Punit Chawla, writing for Bootcamp:

Designers are slowly shifting to a building first mindset. Which means that a good chunk of UI designers are moving quickly to AI coding platforms to bring their ideas to life. The “Vibe Coding” trend wasn’t just another tech bubble, but a wake up call for designers to create life like prototypes and MVPs from day zero. In fact, PMs and designers at Meta have publicly stated how they are showing working products instead of UI prototypes.

The shift is real, but “leaving” is the wrong word. Designers aren’t abandoning Figma. They’re adding tools that do things Figma was never designed to do. Figma’s role is narrowing from everything-tool to exploration-and-iteration tool. That’s not the same as dying.

Chawla’s strongest point is structural:

Some companies are built different with a completely separate infrastructure. For Figma to change their infrastructure from the bottom-up will be very difficult. Let’s not forget they are a publicly traded company. Risking major changes can mean risking billions in stakeholder investments. Companies like Cursor on the other hand are built to be building first/coding first products, hence a major advantage.

This is right. Figma’s architecture was purpose-built for collaborative vector editing, not code generation.
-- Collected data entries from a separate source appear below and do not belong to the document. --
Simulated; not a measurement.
{"formula": "K2Sn2S3", "space_group": "I2_13", "property": "refractive index and optical absorption", "method": {"name": "r²SCAN+rVV10 by independent particles, moved to HSE06's gap, without excitons, local fields, phonons or spin–orbit coupling", "program": "dft", "known_error": "In our tests on 54 crystals with direct gaps over 1.2 eV, it missed the refractive index measured below the gap by 3% on average, while Abbe numbers were about a quarter too high, and absorption near the edge was often only half the measured."}, "notes": ["The onsets share the error of HSE06's gap. In our tests on 150 semiconductors to which it gave 1 to 4 eV, HSE06 missed the measured gap by 0.3 eV on average, and was up to about 1 eV too narrow in ionic ones.", "Coordinates of k are in the reciprocal axes of the conventional cell.", "The remaining notes are on the crystal's structure and ground state.", "The gap in r²SCAN+rVV10 is typically 20 to 30% too narrow, by our tests.", "With spin–orbit coupling a gap in r²SCAN+rVV10 is usually too narrow, so it needn't be nearer the real one than the gap without."], "caution": "Some of these results are doubtful; see the notes after them.", "structure": {"cell": {"a": 9.565}, "sites": [["K", "8a", 0.0366, 0.0366, 0.0366], ["Sn", "8a", 0.2628, 0.2628, 0.2628], ["S", "12b", 0.3142, 0, 0.25]], "relaxed_in": "r²SCAN+rVV10", "starting_structure": "a calculated one, made by putting other elements into a structure from the Materials Project or the Crystallography Open Database and relaxing it with the learned potential PET-OMat"}, "values": {"refractive_index_at_long_wavelengths": 2.48, "electronic_permittivity": 6.17, "refractive_index_at_589_nm": 2.91, "abbe_number": null, "onset_of_direct_absorption_at_1_per_μm_eV": 1.61, "onset_above_band_gap_eV": 0.07, "onset_of_direct_absorption_at_10_per_μm_eV": 2.05, "direct_absorption_at_589_nm_per_μm": 11, "efficiency_of_an_ideal_solar_cell_0.5_μm_thick_by_direct_absorption_percent": 28.3}, "ground_state": {"method": "r²SCAN+rVV10", "program": "dft", "energy_above_hull_meV_per_atom": 46, "magnetic_order": "none"}, "notes_on_the_results": {"notes": ["Every transition is moved up by 0.33 eV, which makes the least direct gap 1.60 eV, as in HSE06. The band gap in HSE06 is 1.54 eV, and without phonons nothing is absorbed between the two.", "The transition across r²SCAN+rVV10's least direct gap, at a point near k = (0.96, 0, 0), is allowed: its Kane energy 2|p|²/m is 1.14 eV, as a mean over polarisations. Another strong transition lies only 0.03 eV higher, and isn't counted.", "Up to 9 eV, the mean ε₂, smoothed by 0.1 eV, has peaks of 4.5 at 2.5 eV, 7.6 at 4.4 eV and 5.5 at 5.7 eV.", "Light of 589 nm lies above the direct gap, so the index there is the real part of a complex one, which we haven't tested and which can change fast with the wavelength. The index doesn't rise from 656 nm to 486, where it is 2.96 and 2.42, so it has no Abbe number.", "Sunlight (AM1.5G) offers 27.7 mA/cm² above the band gap of 1.54 eV, of which a film 500 nm thick on a mirror, with no reflection at its front, absorbs 24.9 by direct transitions. With only the radiative loss of a perfect absorber with that gap, a film's efficiency would be 28.3%.", "Spin–orbit coupling, which is left out, narrows the least direct gap by 0.23 eV, and may move the onsets by as much."]}, "run_times": {"this_property": ["HSE06 single point with band energies (14 atoms, 32 k-points, bands at 2 k-points): 61 s on 16 vCPUs (AMD EPYC).", "r²SCAN+rVV10 single point with independent-particle optics (14 atoms, 32 k-points, 141 bands, k·p interpolation between the k-points): 63 s on 4 vCPUs (AMD EPYC).", "r²SCAN+rVV10 single point with independent-particle optics (14 atoms, 32 k-points, 1 k-point for the optics, 23 empty bands): 31 s on 4 vCPUs (Intel Xeon).", "Together these used 23 vCPU-minutes."]}}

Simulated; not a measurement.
{"formula": "LaCoNi", "space_group": "P-6m2", "property": "altermagnetism and spin splitting", "method": {"name": "r²SCAN", "program": "dft", "known_error": "Its classing of a given order agreed with a second analysis for all 137 antiferromagnets in our tests, so it is as sure as the calculated order and structure."}, "notes": ["The remaining notes are on the crystal's structure and ground state.", "r²SCAN puts the magnetic metals Cr, Fe and Co too low in energy beside many of their compounds, so one that has been made can seem unstable, most of all where that element is among its competing phases.", "r²SCAN can give a metal moments that are too large, or that the real one lacks, and can choose the wrong order."], "caution": "The crystal's structure or ground state is in some doubt; see the notes after the results.", "values": {"is_altermagnet": false, "largest_spin_moment_within_a_sphere_μB": 1.51}, "structure": {"cell": {"a": 4.057, "c": 4.082}, "sites": [["La", "1a", 0, 0, 0], ["Co", "1d", "1/3", "2/3", 0.5], ["Ni", "1f", "2/3", "1/3", 0.5]], "relaxed_in": "r²SCAN", "starting_structure": "a calculated one from the Alexandria database"}, "ground_state": {"method": "r²SCAN", "program": "dft", "energy_above_hull_meV_per_atom": 128, "magnetic_order": "antiferromagnetic"}, "notes_on_the_results": {"notes": ["In the calculated order, spins are opposed in 2/3 of the Co–Co pairs at 4.06 Å and in none at 4.08 Å. The real crystal's pattern can be another.", "It isn't an altermagnet, since a translation takes one spin's atoms to the other's, which makes the two spins' bands the same at every k-point. None of the orders that were searched is one.", "The remaining notes are on the crystal's structure and ground state.", "Another structure of this formula, one from Alexandria in space group Imma, lies 50 meV per atom below the crystal.", "In its magnetic order, a distortion strains the crystal by up to 1.0% and shifts atoms by up to 0.03 Å, which is averaged out in the structure that is given."]}}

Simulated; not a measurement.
{"formula": "YSb", "space_group": "Fm-3m", "property": "the elastic constants, and the bulk, shear and Young's moduli", "method": {"name": "small strains, starting from the crystal as relaxed in PBE+D3", "program": "our DFT code", "run_in": "PBE+D3", "as_run": ["Our DFT code strained the relaxed crystal, in PBE+D3."], "in_general": "The cell is strained slightly along each independent direction, its atoms are relaxed, and the elastic constants are read from the stresses, in the ground state's own method and magnetic order. The moduli are Hill's means for a dense polycrystal at 0 K. They say how a perfect crystal gives at first, and nothing of when it yields or breaks. Our DFT code, VASP or ABINIT gives the forces and stresses, and our own scripts fit the constants to them. Outside our DFT code they also relax the atoms, and they correct VASP's stress for its cutoff."}, "notes": ["Our DFT code strained the relaxed crystal, in PBE+D3."], "caution": "Some of these results are doubtful; see the notes after them.", "values": {"bulk_modulus_in_GPa": 65, "shear_modulus_in_GPa": 38, "Young's_modulus_in_GPa": 96}, "structure": {"cell": {"a": 6.125}, "sites": [["Y", "4a", 0, 0, 0], ["Sb", "4b", 0.5, 0.5, 0.5]], "relaxed_in": "PBE+D3", "starting_structure": "a measured one from the Crystallography Open Database"}, "notes_on_the_results": {"notes": ["Elastic constants in GPa (atoms relaxed under strains of about 2%): C₁₁ = 167, C₁₂ = 14.8, C₄₄ = 23.1.", "A polycrystal, by Hill's mean: bulk modulus 65.5 GPa, shear modulus 38.2 GPa, Young's modulus 95.9 GPa, Poisson's ratio 0.26. The crystal is so anisotropic that the mean is only a rough guide, since Reuss's and Voigt's bounds put the shear modulus between 32.1 and 44.3 GPa."]}, "run_times": {"this_calculation": ["Our DFT code, PBE+D3 relaxation in a fixed cell for the elastic constants, 2 runs (2 atoms, 19×19×19 k-mesh, 1 step): 2 to 3 s each on 16 vCPUs (AMD EPYC)."]}}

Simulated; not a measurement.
{"formula": "Co2(PO4)Cl", "space_group": "C2/c", "property": "band gap and magnetic moments under pressure", "method": {"name": "r²SCAN+U (U = 2.3 eV on Co), from cells of slightly less and more volume with the shape and atoms relaxed, at 0 K", "program": "dft", "known_error": "In our tests of r²SCAN on nine mostly stiff crystals without moments, the gap's dE/d ln V was on average 1.0 eV from the measured one and its dE/dP 7 meV per GPa, though a soft crystal's error per GPa can be many times that, and those tests say nothing of a magnet's slopes."}, "notes": ["The remaining notes are on the crystal's structure and ground state.", "In our tests on oxides, the gap in r²SCAN with a U missed measured ones by 0.5 eV on average, and was about as often too wide as too narrow.", "r²SCAN+U can choose the wrong magnetic order, or give one to a crystal that really has none."], "caution": "Some of these results are doubtful; see the notes after them.", "values": {"gap_slope_with_pressure_meV_per_GPa": -10.7, "gap_slope_with_log_volume_eV": 1.06, "least_direct_gap_slope_with_log_volume_eV": 0.85, "log_moment_slope_with_log_volume": 0.06, "hydrostatic_bulk_modulus_GPa": 99.4}, "structure": {"cell": {"a": 13.573, "b": 9.146, "c": 9.243, "beta": 133.08}, "sites": [["Co", "4a", 0, 0, 0], ["Co", "4e", 0, 0.2719, 0.25], ["Co", "8f", 0.181, 0.2574, 0.1732], ["P", "8f", 0.2327, 0.0084, 0.4847], ["O", "8f", 0.1239, 0.096, 0.2861], ["O", "8f", 0.153, 0.0709, 0.0257], ["O", "8f", 0.1692, 0.381, 0.346], ["O", "8f", 0.1895, 0.4059, 0.032], ["Cl", "8f", 0.0737, 0.2646, 0.5765]], "relaxed_in": "r²SCAN+U (U = 2.3 eV on Co)", "starting_structure": "a measured one from the Crystallography Open Database"}, "ground_state": {"method": "r²SCAN+U", "program": "dft", "energy_above_hull_meV_per_atom": 0, "band_gap_eV": 3.28, "magnetic_order": "ferrimagnetic", "kind_of_order_is_decided_in_this_method": false}, "notes_on_the_results": {"notes": ["With 2% less and more volume (steps of 0.02 in ln V), and the shape and atoms relaxed, in the same magnetic order, the pressure changes by +2.08 and −1.90 GPa, which is a bulk modulus of 99.4 GPa. Each 1% of volume changes a by 0.27%, b by 0.26% and c by 0.26%, and the angles too.", "The r²SCAN+U gap changes by −25 meV when squeezed and by +17 meV when stretched, so dE/d ln V is 1.06 eV and dE/dP is −10.7 meV per GPa.", "The least direct gap changes by −21 meV when squeezed and by +13 meV when stretched, so its dE/d ln V is 0.85 eV and its dE/dP is −8.6 meV per GPa. The two sides differ, so that slope is rough.", "The integral of the spin density's size, which is 0.73 μB per atom, changes by −0.12% when squeezed and by +0.11% when stretched, so d ln m/d ln V is 0.06.", "A slope of under 1 eV in the volume is within the method's error, so even its sign is unsure.", "The remaining notes are on the crystal's structure and ground state.", "The magnetic order is undecided, since the lowest states are too close to rank with confidence. Its opposed Co moments are equal, as in an antiferromagnet, and it counts as ferrimagnetic only because no symmetry relates their sites."]}, "run_times": {"this_property": ["r²SCAN+U relaxation in a fixed cell, 9 runs (32 atoms, 100 k-points, spin-polarised): from 95 s (2 steps) to 5.0 min (6 steps) on 16 vCPUs, summing to 31 min.", "r²SCAN+U single point with band energies, 3 runs (32 atoms, 100 k-points, bands at 38 k-points, spin-polarised): 54 to 89 s each on 16 vCPUs (AMD EPYC), summing to 3.4 min.", "Together these used 9.2 vCPU-hours."]}}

Bolting on AI code output is a fundamentally different engineering problem. When Figma Make launched, I scored it at 58 out of 100, and it’s getting better, but it’s competing against tools that were born for this.

Where I’d push back is on the builder framing. Designers aren’t becoming coders. They’re becoming directors. A designer who orchestrates AI agents against a design system solves the handoff problem more fundamentally than one who vibe-codes an MVP. One eliminates the bottleneck. The other just moves which side of it you’re standing on.

Chawla hedges his own headline:

Don’t get me wrong, Figma is still the best tool for a majority of creatives and has a strong hold on our day-to-day workflow. Making any strong predictions at this point will be very ill-informed and it’s best to avoid making any conclusions as of now.

Fair enough. But the question worth tracking is whether Figma can expand fast enough to remain relevant as the deliverable shifts from mockups to working software.